• [PROBLEM TO WORK ON]
Output every entry exactly as it appears.
--- DATA TO EXAMINE Enclosed Below ---
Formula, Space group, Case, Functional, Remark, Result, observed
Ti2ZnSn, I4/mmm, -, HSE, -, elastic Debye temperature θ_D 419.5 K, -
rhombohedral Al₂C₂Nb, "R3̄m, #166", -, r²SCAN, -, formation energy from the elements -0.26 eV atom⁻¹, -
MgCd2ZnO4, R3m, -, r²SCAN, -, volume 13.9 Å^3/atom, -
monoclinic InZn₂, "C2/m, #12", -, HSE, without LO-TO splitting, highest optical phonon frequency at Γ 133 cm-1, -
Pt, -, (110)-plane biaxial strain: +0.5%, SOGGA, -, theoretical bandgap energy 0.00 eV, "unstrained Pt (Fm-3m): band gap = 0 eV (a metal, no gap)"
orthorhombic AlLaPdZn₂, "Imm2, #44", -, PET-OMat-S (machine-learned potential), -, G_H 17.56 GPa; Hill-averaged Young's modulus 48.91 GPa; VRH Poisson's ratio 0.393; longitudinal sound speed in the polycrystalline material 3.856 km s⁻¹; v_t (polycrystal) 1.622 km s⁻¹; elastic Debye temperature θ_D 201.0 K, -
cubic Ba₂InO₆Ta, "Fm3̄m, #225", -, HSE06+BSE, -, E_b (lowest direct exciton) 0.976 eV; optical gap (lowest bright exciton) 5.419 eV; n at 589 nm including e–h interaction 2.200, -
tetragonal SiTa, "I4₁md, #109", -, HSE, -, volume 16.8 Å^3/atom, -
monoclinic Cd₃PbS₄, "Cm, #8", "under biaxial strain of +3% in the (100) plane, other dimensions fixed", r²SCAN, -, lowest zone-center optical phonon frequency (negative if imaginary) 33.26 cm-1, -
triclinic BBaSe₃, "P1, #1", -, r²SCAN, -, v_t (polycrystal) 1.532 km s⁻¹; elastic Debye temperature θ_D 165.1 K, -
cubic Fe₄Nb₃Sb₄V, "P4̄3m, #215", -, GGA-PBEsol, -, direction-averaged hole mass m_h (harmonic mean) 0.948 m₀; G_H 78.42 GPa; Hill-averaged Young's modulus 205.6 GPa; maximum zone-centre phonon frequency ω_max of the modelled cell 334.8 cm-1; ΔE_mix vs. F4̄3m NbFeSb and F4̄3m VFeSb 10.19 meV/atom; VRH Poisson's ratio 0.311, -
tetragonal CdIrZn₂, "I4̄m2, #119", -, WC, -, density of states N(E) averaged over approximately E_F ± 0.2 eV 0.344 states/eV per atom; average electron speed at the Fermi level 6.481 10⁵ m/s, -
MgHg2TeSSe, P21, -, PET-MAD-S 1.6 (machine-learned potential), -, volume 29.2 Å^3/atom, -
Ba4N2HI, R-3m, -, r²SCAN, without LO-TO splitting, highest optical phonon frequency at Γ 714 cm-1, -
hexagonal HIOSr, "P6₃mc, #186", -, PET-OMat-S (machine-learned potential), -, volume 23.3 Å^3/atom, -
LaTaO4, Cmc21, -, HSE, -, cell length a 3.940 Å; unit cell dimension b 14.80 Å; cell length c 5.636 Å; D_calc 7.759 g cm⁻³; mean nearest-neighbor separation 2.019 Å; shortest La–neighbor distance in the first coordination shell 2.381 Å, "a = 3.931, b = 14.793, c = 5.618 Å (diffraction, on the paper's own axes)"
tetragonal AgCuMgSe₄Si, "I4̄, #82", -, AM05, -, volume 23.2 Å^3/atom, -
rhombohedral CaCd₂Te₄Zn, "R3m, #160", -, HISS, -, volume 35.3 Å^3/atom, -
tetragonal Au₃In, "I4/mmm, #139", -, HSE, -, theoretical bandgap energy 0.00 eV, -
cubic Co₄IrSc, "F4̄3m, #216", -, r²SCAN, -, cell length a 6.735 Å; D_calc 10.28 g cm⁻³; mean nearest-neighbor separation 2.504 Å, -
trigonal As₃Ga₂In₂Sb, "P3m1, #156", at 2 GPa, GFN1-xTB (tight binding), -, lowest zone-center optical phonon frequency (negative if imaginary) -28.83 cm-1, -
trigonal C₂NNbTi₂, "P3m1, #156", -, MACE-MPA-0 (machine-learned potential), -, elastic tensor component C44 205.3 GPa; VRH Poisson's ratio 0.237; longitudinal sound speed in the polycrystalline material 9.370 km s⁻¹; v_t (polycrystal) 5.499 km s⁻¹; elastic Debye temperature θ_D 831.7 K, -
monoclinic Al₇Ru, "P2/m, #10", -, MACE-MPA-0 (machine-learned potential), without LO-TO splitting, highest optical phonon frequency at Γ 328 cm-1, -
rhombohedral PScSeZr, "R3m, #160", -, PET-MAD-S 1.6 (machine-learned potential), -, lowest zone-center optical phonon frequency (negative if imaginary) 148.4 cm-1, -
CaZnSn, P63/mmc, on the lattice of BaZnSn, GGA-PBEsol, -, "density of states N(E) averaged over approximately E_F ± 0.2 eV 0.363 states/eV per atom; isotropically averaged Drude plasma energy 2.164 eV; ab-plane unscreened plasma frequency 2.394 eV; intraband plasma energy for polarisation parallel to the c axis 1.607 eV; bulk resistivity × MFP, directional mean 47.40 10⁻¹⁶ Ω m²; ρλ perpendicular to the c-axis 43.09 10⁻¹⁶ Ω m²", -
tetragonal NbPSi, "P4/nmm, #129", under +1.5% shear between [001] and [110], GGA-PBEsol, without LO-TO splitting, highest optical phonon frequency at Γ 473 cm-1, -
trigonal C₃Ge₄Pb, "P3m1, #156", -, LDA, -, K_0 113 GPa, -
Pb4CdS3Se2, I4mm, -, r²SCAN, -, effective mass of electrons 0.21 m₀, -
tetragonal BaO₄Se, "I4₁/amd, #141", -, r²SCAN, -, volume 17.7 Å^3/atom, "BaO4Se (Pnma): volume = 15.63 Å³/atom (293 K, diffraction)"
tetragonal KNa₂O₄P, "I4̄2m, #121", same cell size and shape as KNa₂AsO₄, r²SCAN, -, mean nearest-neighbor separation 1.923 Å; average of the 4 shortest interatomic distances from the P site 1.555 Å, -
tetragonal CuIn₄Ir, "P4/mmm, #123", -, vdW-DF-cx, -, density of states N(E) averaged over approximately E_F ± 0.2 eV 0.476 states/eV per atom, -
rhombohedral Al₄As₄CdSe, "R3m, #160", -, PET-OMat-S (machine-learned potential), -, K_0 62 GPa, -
--- End of Enclosed DATA TO EXAMINE ---
• [WRITTEN ANSWER]
Formula, Space group, Case, Functional, Remark, Result, observed
Ti2ZnSn, I4/mmm, -, HSE, -, elastic Debye temperature θ_D 419.5 K, -
rhombohedral Al₂C₂Nb, "R3̄m, #166", -, r²SCAN, -, formation energy from the elements -0.26 eV atom⁻¹, -
MgCd2ZnO4, R3m, -, r²SCAN, -, volume 13.9 Å^3/atom, -
monoclinic InZn₂, "C2/m, #12", -, HSE, without LO-TO splitting, highest optical phonon frequency at Γ 133 cm-1, -
Pt, -, (110)-plane biaxial strain: +0.5%, SOGGA, -, theoretical bandgap energy 0.00 eV, "unstrained Pt (Fm-3m): band gap = 0 eV (a metal, no gap)"
orthorhombic AlLaPdZn₂, "Imm2, #44", -, PET-OMat-S (machine-learned potential), -, G_H 17.56 GPa; Hill-averaged Young's modulus 48.91 GPa; VRH Poisson's ratio 0.393; longitudinal sound speed in the polycrystalline material 3.856 km s⁻¹; v_t (polycrystal) 1.622 km s⁻¹; elastic Debye temperature θ_D 201.0 K, -
cubic Ba₂InO₆Ta, "Fm3̄m, #225", -, HSE06+BSE, -, E_b (lowest direct exciton) 0.976 eV; optical gap (lowest bright exciton) 5.419 eV; n at 589 nm including e–h interaction 2.200, -
tetragonal SiTa, "I4₁md, #109", -, HSE, -, volume 16.8 Å^3/atom, -
monoclinic Cd₃PbS₄, "Cm, #8", "under biaxial strain of +3% in the (100) plane, other dimensions fixed", r²SCAN, -, lowest zone-center optical phonon frequency (negative if imaginary) 33.26 cm-1, -
triclinic BBaSe₃, "P1, #1", -, r²SCAN, -, v_t (polycrystal) 1.532 km s⁻¹; elastic Debye temperature θ_D 165.1 K, -
cubic Fe₄Nb₃Sb₄V, "P4̄3m, #215", -, GGA-PBEsol, -, direction-averaged hole mass m_h (harmonic mean) 0.948 m₀; G_H 78.42 GPa; Hill-averaged Young's modulus 205.6 GPa; maximum zone-centre phonon frequency ω_max of the modelled cell 334.8 cm-1; ΔE_mix vs. F4̄3m NbFeSb and F4̄3m VFeSb 10.19 meV/atom; VRH Poisson's ratio 0.311, -
tetragonal CdIrZn₂, "I4̄m2, #119", -, WC, -, density of states N(E) averaged over approximately E_F ± 0.2 eV 0.344 states/eV per atom; average electron speed at the Fermi level 6.481 10⁵ m/s, -
MgHg2TeSSe, P21, -, PET-MAD-S 1.6 (machine-learned potential), -, volume 29.2 Å^3/atom, -
Ba4N2HI, R-3m, -, r²SCAN, without LO-TO splitting, highest optical phonon frequency at Γ 714 cm-1, -
hexagonal HIOSr, "P6₃mc, #186", -, PET-OMat-S (machine-learned potential), -, volume 23.3 Å^3/atom, -
LaTaO4, Cmc21, -, HSE, -, cell length a 3.940 Å; unit cell dimension b 14.80 Å; cell length c 5.636 Å; D_calc 7.759 g cm⁻³; mean nearest-neighbor separation 2.019 Å; shortest La–neighbor distance in the first coordination shell 2.381 Å, "a = 3.931, b = 14.793, c = 5.618 Å (diffraction, on the paper's own axes)"
tetragonal AgCuMgSe₄Si, "I4̄, #82", -, AM05, -, volume 23.2 Å^3/atom, -
rhombohedral CaCd₂Te₄Zn, "R3m, #160", -, HISS, -, volume 35.3 Å^3/atom, -
tetragonal Au₃In, "I4/mmm, #139", -, HSE, -, theoretical bandgap energy 0.00 eV, -
cubic Co₄IrSc, "F4̄3m, #216", -, r²SCAN, -, cell length a 6.735 Å; D_calc 10.28 g cm⁻³; mean nearest-neighbor separation 2.504 Å, -
trigonal As₃Ga₂In₂Sb, "P3m1, #156", at 2 GPa, GFN1-xTB (tight binding), -, lowest zone-center optical phonon frequency (negative if imaginary) -28.83 cm-1, -
trigonal C₂NNbTi₂, "P3m1, #156", -, MACE-MPA-0 (machine-learned potential), -, elastic tensor component C44 205.3 GPa; VRH Poisson's ratio 0.237; longitudinal sound speed in the polycrystalline material 9.370 km s⁻¹; v_t (polycrystal) 5.499 km s⁻¹; elastic Debye temperature θ_D 831.7 K, -
monoclinic Al₇Ru, "P2/m, #10", -, MACE-MPA-0 (machine-learned potential), without LO-TO splitting, highest optical phonon frequency at Γ 328 cm-1, -
rhombohedral PScSeZr, "R3m, #160", -, PET-MAD-S 1.6 (machine-learned potential), -, lowest zone-center optical phonon frequency (negative if imaginary) 148.4 cm-1, -
CaZnSn, P63/mmc, on the lattice of BaZnSn, GGA-PBEsol, -, "density of states N(E) averaged over approximately E_F ± 0.2 eV 0.363 states/eV per atom; isotropically averaged Drude plasma energy 2.164 eV; ab-plane unscreened plasma frequency 2.394 eV; intraband plasma energy for polarisation parallel to the c axis 1.607 eV; bulk resistivity × MFP, directional mean 47.40 10⁻¹⁶ Ω m²; ρλ perpendicular to the c-axis 43.09 10⁻¹⁶ Ω m²", -
tetragonal NbPSi, "P4/nmm, #129", under +1.5% shear between [001] and [110], GGA-PBEsol, without LO-TO splitting, highest optical phonon frequency at Γ 473 cm-1, -
trigonal C₃Ge₄Pb, "P3m1, #156", -, LDA, -, K_0 113 GPa, -
Pb4CdS3Se2, I4mm, -, r²SCAN, -, effective mass of electrons 0.21 m₀, -
tetragonal BaO₄Se, "I4₁/amd, #141", -, r²SCAN, -, volume 17.7 Å^3/atom, "BaO4Se (Pnma): volume = 15.63 Å³/atom (293 K, diffraction)"
tetragonal KNa₂O₄P, "I4̄2m, #121", same cell size and shape as KNa₂AsO₄, r²SCAN, -, mean nearest-neighbor separation 1.923 Å; average of the 4 shortest interatomic distances from the P site 1.555 Å, -
tetragonal CuIn₄Ir, "P4/mmm, #123", -, vdW-DF-cx, -, density of states N(E) averaged over approximately E_F ± 0.2 eV 0.476 states/eV per atom, -
rhombohedral Al₄As₄CdSe, "R3m, #160", -, PET-OMat-S (machine-learned potential), -, K_0 62 GPa, -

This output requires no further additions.